Steven Pinker is a careful, non-doctrinaire thinker---a position that does not come easily to a scholar not steeped in the aesthetics of mathematics, the aesthetics that illustrates the intense pleasure of discovering truths instead of imposing one's tastes on others. (It suffices that there exist a group of others who share the relevant tastes.)
Pinker's point that the realised violence in the Westernised world has historically declined is persuasive. For making predictions, however, it is the past potential (i.e., expected), not realised, violence that matters. Potential violence may have gone up in the last century, if only due to the risk of a nuclear catastrophe. Pinker's goal is not to make predictions, however, but to alert the reader to the fact that one lives in the best of the worlds that have ever existed, which presents one with the extraordinary opportunity to make the world even better and make it last a little longer.
Pinker's unified theory of technological and cultural progress is compelling. These are the restless young who create (and also destroy and degrade). Just as the Internet is believed to help the citizens who hold dissenting beliefs recognise each other and coordinate on an uprising, so did television, radio, and the interstate highways in the 1960s help the young recognise the condition of youth in the millions of others all over the world, declare this condition normal, and resist the excessive civilisation by the old.

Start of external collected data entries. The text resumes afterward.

Crystal, Space group, Case, Method, Remark, Result, lab value
fcc aluminium, -, -, PBEsol, -, mass per unit volume 2.763 g/cm³; mean nearest-neighbour (NN) spacing 2.841 Å; unit-cell edge length a 4.018 Å; average of the 12 shortest interatomic distances from the Al site 2.841 Å, "density = 2.699 g/cm³ (99.996% Al), a = 4.05 Å"
3R-gallium monoselenide, -, under biaxial strain of -2% in the (0001) plane, PBE+D3(BJ), -, lowest q = 0 optical phonon frequency ν_opt (minus sign if imaginary) 54.92 cm-1, -
Ba1 O6 Pb1 Zr2, "I4mm, No. 107", under uniaxial strain of +1% in the [100] direction, PBEsol, doubtful, hole effective mass (harmonic mean over directions) 1.440 m_0, -
Zn4Se2STe, Pm, "+1.5% biaxial strain in the (010) plane, other dimensions held", Stillinger-Weber (force field), -, elastic strain energy 5.736 meV atom⁻¹; direction-averaged in-plane stress σip (positive for tension) 2.521 GPa, -
Hg1 Mg3 Se1 Te3, "R3m, No. 160", -, PBEsol, -, V/N 31.9 Å3/atom, -
Hf1 N5 Ti2 V2, "R3m, No. 160", under biaxial strain of +1.6% in the (0001) plane, PBE, -, "near-Fermi-level density of states (DOS, window half-width ≈ 0.2 eV) 0.643 states/eV per atom; elastic strain energy 6.095 meV atom⁻¹; direction-averaged in-plane stress σip (positive for tension) 6.079 GPa", -
Hf1 N4 Sn2, "Pm, No. 6", -, PBE, -, "mass per unit volume 6.718 g/cm³; mean nearest-neighbour (NN) spacing 2.055 Å; unit-cell edge length a 8.538 Å; b-axis lattice constant 3.496 Å; lattice parameter c 8.781 Å; ∠(a, c) of the conventional cell 117.1 deg", -
NbW2MoS8, Pmm2, -, r²SCAN+D3(BJ), -, ΔEf -1.06 eV/atom, -
Mo1 Nb3 O8, "C222, No. 21", -, PBEsol, -, "near-Fermi-level density of states (DOS, window half-width ≈ 0.4 eV) 0.171 states/eV per atom", -
O4 Sn3 Zn1, -, "ultrathin sheet, under an in-plane biaxial strain of +3%", r²SCAN+rVV10, doubtful, ionization energy 5.50 eV, -
As3 Mo1 Ta1 W1, "P6̄m2, No. 187", -, PET-OMAD-S (machine-learned potential), without LO-TO splitting, highest-frequency Γ mode without LO–TO splitting 295 cm-1, -
potassium germanium triiodide, "R3m, No. 160", -, LDA, -, V/N 37.7 Å3/atom, -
Q: What does r2SCAN+SOC give for Cl_S (site 4 of 4) in In3GaS4Te2 (Cm, monoclinic) (1 out of 12) (remark: doubtful: it includes the strain energy of another functional's geometry)?
A: The substitutional energy is 0.0 eV.

Task: estimate the BEEF-vdW result for Sr3PdSn3Bi2 (P-62m, hexagonal).
Answer: mean density of states in a window of roughly ±0.2 eV centred on EF 0.495 states/eV per atom

Task: estimate the PBEsol result for Re substituting for Ti in TiCu2Al (Fm-3m) (1 in 8).
Answer: mean density of states in a window of roughly ±0.4 eV centred on EF 0.553 states/eV per atom

Task: estimate the PBEsol+DMFT result for NiSe (nickel selenide) (P-3m1, trigonal).
Answer: maximum dynamically screened moment of a d shell in the paramagnetic state 0.110 μB and maximum instantaneous local moment of a d shell 1.075 μB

Formula  Space group  Case  Theory  Remark  Conduction-band effective mass [m₀]
SrCu2SiS4  I-42m  -  r2SCAN  doubtful  0.51
AuBa₂O₂Br  R3̄m  -  SCAN+rVV10  -  0.63
ordered FrBr₀.₄I₀.₆  C2/m  -  SOGGA  -  0.31
CdBr2  P63mc  sheet, 4 layers  r²SCAN+D4  -  0.31
LaHS₂  P2₁/m  -  HSE06  -  1.66
AlGa₂As₃  P31m  -  GAM  -  0.07
Hg₂CdAg₃P₃S₁₂  C2  -  r2SCAN  -  0.29
AlGaBAs₃  Cm  -  WC  doubtful  0.33
ordered GeS₀.₅Te₀.₅  Pmc2₁  two-dimensional crystal, 4-layer stack  rVV10  -  0.19
chalcopyrite ZnGeSb₂  I4̄2d  -  HSE06  -  0.03
Hg₂CdS₂Se  Cmc2₁  -  r2SCAN  doubtful: the gap is so narrow that the bands may be inverted  0.04
ZnAlGaSiAs4  I-4  -  rSCAN  -  0.35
Computed values

formula, space group, method, result
LiMnTe₂, Pnnm, r2SCAN, formation energy -0.72 eV/atom
BaCu2SnS4, P3121, HSE06, magnetic moment 0.00 μB/atom
K₂Mn₂OSe₂, I4/mmm, r2SCAN+rVV10, density 4.07 g/cm³; energy above competing phases 62 meV/atom; cohesive energy 3.84 eV/atom
CuKP, P6₃/mmc, r2SCAN, density 3.28 g/cm³; energy above competing phases 92 meV/atom; cohesive energy 3.04 eV/atom; states at Fermi level 0.65 per eV per atom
compound, space group, system, functional, remark, highest phonon wavenumber at q = 0 (without LO–TO splitting) [cm⁻¹]
CuGdO3, R-3c, -, SevenNet-0 (machine-learned potential), without LO-TO splitting, 534
Ag2ZnSnSe3Te, Cm, -, N12, without LO-TO splitting, 217
SnSc4Se3, Cmmm, -, DFT-PBEsol, without LO-TO splitting, 264
LiO2I, Cmcm, -, MACE-MPA-0+D3(BJ) (machine-learned potential), without LO-TO splitting, 673
ScY3La2O9, P3m1, -, SevenNet-0+D3(BJ) (machine-learned potential), without LO-TO splitting, 607
Ga2CuPSe2, I-4m2, -, DFT (LDA), without LO-TO splitting, 363
C8H5NiS5, P21, at 6 GPa, rVV10, without LO-TO splitting, 3224
CuV2Ti, P4mm, -, PET-OMat-S (machine-learned potential), without LO-TO splitting, 263
Bi2NiRuTi2, I-42d, -, DFT-PBEsol, without LO-TO splitting, 259
AlZnHf2, Amm2, -, MACE-MPA-0 (machine-learned potential), without LO-TO splitting, 282
TaNbGe, P-62m, -, PET-OMat-S (machine-learned potential), without LO-TO splitting, 301
SnGa2CdAs4, I-42m, -, PET-OMat-S+D3(BJ) (machine-learned potential), without LO-TO splitting, 239
C18H10Cl2N2O4, P21/c, -, PET-MAD-S 1.6+D3(BJ) (machine-learned potential), without LO-TO splitting, 3219
C12H16NiO2S8, P-1, -, PET-MAD-S 1.6+D3(BJ) (machine-learned potential), without LO-TO splitting, 3115
Sn5Pd4Co, P4/mmm, -, MACE-MPA-0 (machine-learned potential), without LO-TO splitting, 161
ZnHg5S4Te2, P3m1, -, DFT-PBEsol, without LO-TO splitting, 300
Simulation summary

compound & space group & case & functional & remark & result \\
\hline
Sn$_3$GeSi$_{10}$ & Cm & Bi on the Si site (site 9 of 10), 1 out of 50 & r2SCAN meta-GGA & - & density of states N(E) averaged over approximately E$_F$ ± 0.4 eV 0.121 states/eV per atom \\
AuNi$_4$Tm & F$\bar{4}$3m & Li on the Au site, 1 out of 4 & HSE06 hybrid DFT & doubtful: the cells may be in different spin or electronic states, so their differences needn't come from the stated change & density of states N(E) averaged over approximately E$_F$ ± 0.4 eV 0.415 states/eV per atom; spin polarization P close to the Fermi level -51.12 %; net spin magnetization integrated over the cell 13.96 μ_B; maximum local spin moment 1.870 μ_B \\
Y$_4$LaSe$_5$ & R$\bar{3}$m & neutral H in an interstitial position, cell size N$_{atoms}$ = 30 & BLYP & - & density of states N(E) averaged over approximately E$_F$ ± 0.4 eV 0.508 states/eV per atom \\
Ta2RuCo3Ni2 & Cmmm & - & DFT (PBEsol) & - & density of states N(E) averaged over approximately E$_F$ ± 0.4 eV 0.835 states/eV per atom; spin polarization P close to the Fermi level -21.60 %; Voigt–Reuss–Hill shear modulus 132.2 GPa; isotropic Young's modulus in the Voigt–Reuss–Hill (VRH) scheme 339.2 GPa; highest phonon frequency at q = 0 for the cell used in the calculation 283.8 cm-1; maximum local spin moment 0.572 μ_B \\
B5N4As & Imm2 & Zn substituting for B (next to 3 N), 1 in 25 & HISS & doubtful: the cell isn't fully relaxed & density of states N(E) averaged over approximately E$_F$ ± 0.4 eV 0.030 states/eV per atom \\
infinite-layer CuSrO$_2$ & P4/mmm & Sb on the Cu site, Sb doping level: 25% & r2SCAN meta-GGA & doubtful: the average over energy may be far from the value at the Fermi level itself, and can even change the other way & density of states N(E) averaged over approximately E$_F$ ± 0.4 eV 0.162 states/eV per atom \\
HfZr2TiTe8 & P2/m & - & rVV10 & - & density of states N(E) averaged over approximately E$_F$ ± 0.4 eV 0.416 states/eV per atom; Voigt–Reuss–Hill shear modulus 19.96 GPa; isotropic Young's modulus in the Voigt–Reuss–Hill (VRH) scheme 49.26 GPa; Poisson's ratio (Voigt–Reuss–Hill average) 0.234 \\
RuO$_2$ & Pa$\bar{3}$ & Y on the Ru site, 1 out of 8 & r2SCAN-L & - & density of states N(E) averaged over approximately E$_F$ ± 0.4 eV 0.607 states/eV per atom \\
Ga$_2$Ba$_3$ & P4/mbm & neutral native Ga interstitial, cell size N$_{atoms}$ = 30 & r2SCAN meta-GGA & - & density of states N(E) averaged over approximately E$_F$ ± 0.4 eV 1.031 states/eV per atom \\
Co$_4$Fe$_8$Si$_3$Ge & P$\bar{4}$3m & - & HSE06 hybrid DFT & - & density of states N(E) averaged over approximately E$_F$ ± 0.4 eV 0.346 states/eV per atom; spin polarization P close to the Fermi level -23.58 %; maximum local spin moment 3.120 μ_B \\
Ti$_3$HfC$_2$Si$_2$ & Pm & neutral Ti vacancy defect (site 3 of 3), cell size N$_{atoms}$ = 32 & TM & - & density of states N(E) averaged over approximately E$_F$ ± 0.4 eV 0.439 states/eV per atom \\
ZrHf$_3$Mg$_3$ & P6$_3$/m & neutral Hf vacancy defect, cell size N$_{atoms}$ = 28 & DFT (PBEsol) & - & density of states N(E) averaged over approximately E$_F$ ± 0.4 eV 0.886 states/eV per atom \\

Simulation summary

Crystal & Space group & Case & Functional & Remark & Volume [Å3/atom] & measured \\
\hline
K4BeAs2 & R-3m, No. 166 & - & SevenNet-l3i5 (machine-learned potential) & - & 35.6 & volume = 34.33 Å³/atom (diffraction) \\
V3Ge & P4/mmm, No. 123 & - & HSE06 hybrid DFT & - & 13.2 & V3Ge (Pm-3n): volume = 13.55 Å³/atom (diffraction) \\
spinel copper(II) gallate & - & - & PET-OMat-S (machine-learned potential) & - & 10.8 & - \\
monoclinic copper germanium sulfide & - & (010) plane strained biaxially by +1.5% & r2SCAN meta-GGA & - & 18.6 & - \\
Zn3TeS2 & I2_12_12_1, No. 24 & (001) plane strained biaxially by +2% & r2SCAN meta-GGA & - & 20.7 & - \\
NbWAl & Imma, No. 74 & - & HSE12s+SOC & - & 16.4 & - \\
WTiSiN & Pmm2, No. 25 & - & PET-MAD-S 1.6 (machine-learned potential) & - & 12.7 & - \\
TaSTe & F-43m, No. 216 & - & r2SCAN meta-GGA & - & 24.8 & - \\
alpha-quartz silicon dioxide & P3_121, No. 152 & - & non-SCC DFTB (tight binding) & - & 12.3 & volume = 12.56 Å³/atom (diffraction) \\
Ru2CoAl4 & R-3m & -1% uniaxial strain along [11-20] & HSE06 hybrid DFT & - & 13.9 & - \\
Al2Hf2O7 & C2/m, No. 12 & - & DFT (PBEsol) & - & 12.1 & - \\
Fe3RuPt4 & I4/mmm, No. 139 & - & r2SCAN meta-GGA & not the ground state & 14.1 & - \\
BaCaScNbO6 & F-43m & - & MACE-MPA-0 (machine-learned potential) & - & 13.9 & - \\
Pd2CuSn4 & R-3m, No. 166 & (10-10) plane strained biaxially by +0.8% & MACE-MPA-0 (machine-learned potential) & - & 21.7 & - \\
Ru2Ni & P-3m1, No. 164 & (0001) plane strained biaxially by +1.6% & DFT (PBEsol) & - & 12.9 & - \\
CaGa2Te4 & P-42m & - & r2SCAN meta-GGA & - & 36.9 & - \\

Before the authority of the older generation was fruitfully challenged, the authority of the dead and the fictional had been---with the invention of the printing press and the rise of the Republic of Letters. Once the conditions of being alive and sometimes young had been framed as acceptable, the young and the alive found themselves contributing to mainstream culture and technology, instead of armed conflicts, thereby accelerating the progress of the civilisation.
One economist's model of the world derailed and has been cast as one of the evil ideologies of the twentieth century. The perception of the malice in the theory can be traced back to the elevation by the practitioners of the idea of the class struggle to a necessary condition for progress. In the long term, however, those social visions are most fruitful which seek mutually beneficial transactions, not those that artificially pit one social group against the other and dissipate resources in the course of the struggle. Mutually beneficial transactions require ingenuity and empathy (to experience the warm glow from making a gift or recognising others' rights, or to imagine others' needs and innovate); these are not too hard to come by.
Technological and moral progress are intertwined. The free circulation---and an occasional case of theft---of ideas promote both.